- To do
a – According to the text on San Francisco housing below, what was the median monthly rent for a one-bedroom apartment in 1985?
b – Using the text on San Francisco housing, explain in one to three sentences why prices soared.

- Text
/---

The displacement of lower-income residents highlights a key area in which San Francisco’s economy is badly deficient: housing. San Francisco’s housing stock simply has not kept pace with the population growth of the past five years. Between 1980 and 1984, while nearly 40,000 more people took up residence in the city, only 3,000 additional housing units were built.

Some of the new residents were immigrants who, lacking resources and glad to be in the country on any terms, crowded in large numbers into tiny apartments. Some were young, single adults, who took over apartments, homes and flats, bringing five of six people into places that once held families of three or four.

But overall, the impact of the population increase has been to place enormous pressure on the limited housing stock. Prices, not surprisingly, have soared. According to a 1985 study prepared for San Franciscans for Reasonable Growth by Sedway Cooke and Associates, the median rent for a one-bedroom apartment in 1985 was $700 a month. The residential vacancy rate was less than 17.

\---

- Excerpted data

/---

Machine-learning estimates for real and hypothetical materials (not simulated directly)

Fe-Pd-Pt compound FePdPt in #12, (20-3) surface by an ML model of the study of adsorption in HSE06+D4 (starting from r²SCAN's structures) -> HSE06+D4 adsorption energy of hydrogen -0.66 eV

Output of a DFT surrogate for real and hypothetical materials.

| compound | space group | functional | remark | estimated bandgap [eV] |
|---|---|---|---|---|
| tetragonal Bi5GaLa8 | I-4, no. 82 | ML-HSE06 | - | 0.0 |
| tetragonal SiB4Te4 | I-4, no. 82 | ML-HSEsol | - | 1.4 |
| orthorhombic PrSeO3Cl | Pnma, no. 62 | ML-HSE06 | 4f levels left out | 6.0 |
| orthorhombic Pd2BiNbS3 | Pnnm, no. 58 | ML-HSE06 | - | 0.0 |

Estimates from a network trained on simulations.

Au3Ga7La in R-3c; ML-DFT (r2SCAN); √⟨v_F²⟩: 6.68 ×10⁵ m/s
Co20S10Th3Y3 in Pmn21; ML-DFT (r2SCAN); √⟨v_F²⟩: 1.26 ×10⁵ m/s
CuSrTe in P-62m; ML-DFT (r2SCAN); √⟨v_F²⟩: 4.53 ×10⁵ m/s
AcBa2In3Sn4 in P-6m2; ML-DFT (r2SCAN); √⟨v_F²⟩: 5.14 ×10⁵ m/s
Cu3PtZr in P21/m; ML-DFT (r2SCAN); √⟨v_F²⟩: 4.23 ×10⁵ m/s
LuRu2SiN in Cmcm; ML-DFT (r2SCAN); √⟨v_F²⟩: 4.15 ×10⁵ m/s
Ca2IrNi in Amm2; ML-DFT (r2SCAN); √⟨v_F²⟩: 4.36 ×10⁵ m/s
In2OSc9 in P4/mmm; ML-DFT (r2SCAN); √⟨v_F²⟩: 2.27 ×10⁵ m/s
LaRu4Sr in F-43m; ML-DFT (r2SCAN); √⟨v_F²⟩: 3.53 ×10⁵ m/s
Hf12SbZn3 in Pmmm; ML-DFT (r2SCAN); √⟨v_F²⟩: 2.81 ×10⁵ m/s
MgN4Nb2Sc in Imma; ML-DFT (r2SCAN); √⟨v_F²⟩: 5.55 ×10⁵ m/s
La2Zn5In in Amm2; ML-DFT (r2SCAN); √⟨v_F²⟩: 3.71 ×10⁵ m/s
Bi2SbZn in Pnma; ML-r2SCAN+rVV10; √⟨v_F²⟩: 6.44 ×10⁵ m/s
BiGd2LuN6Rh2 in Pmmn; ML-DFT (r2SCAN); √⟨v_F²⟩: 3.40 ×10⁵ m/s
Ca6GaIn2 in P-62m; ML-DFT (r2SCAN); √⟨v_F²⟩: 4.21 ×10⁵ m/s
Ir6Li in I4/m; ML-DFT (r2SCAN); √⟨v_F²⟩: 3.65 ×10⁵ m/s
Formula, Space group, Method, Estimated electronic band gap [eV]
CsRb4SnP3, P21/c, ML-HSE06, 1.5
Rb₄SrSb₂, R3̄m, ML-HSE06, 1.1
NaGaTe₂, I4̄2d, ML-HSE06, 2.3
Fe₇Ni₇Bi₂Se₃₂, R3̄, ML-HSE06, 0.0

Neural-network predictions for possibly hypothetical materials (not first-principles results)

formula  functional  n-type barrier height [eV]
Au(001) on LaScO3(100) (orthorhombic perovskite structure)  ML-r²SCAN+rVV10 with HSE06 band edges  3.1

| compound | symmetry | method | reflectance (650 nm) [%] |
|---|---|---|---|
| Mg$_2$Cu$_3$ | Cmcm | ML-r2SCAN | 81.7 |
| Gd$_2$Cu$_3$NiGeAu | P$\bar{3}$m1 | ML-r2SCAN | 57.4 |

\---

- Your responses
a – $700 a month.

b – Population growth outpaced construction, placing enormous pressure on the limited housing stock. Between 1980 and 1984, the city gained nearly 40,000 residents, while only 3,000 additional housing units were built.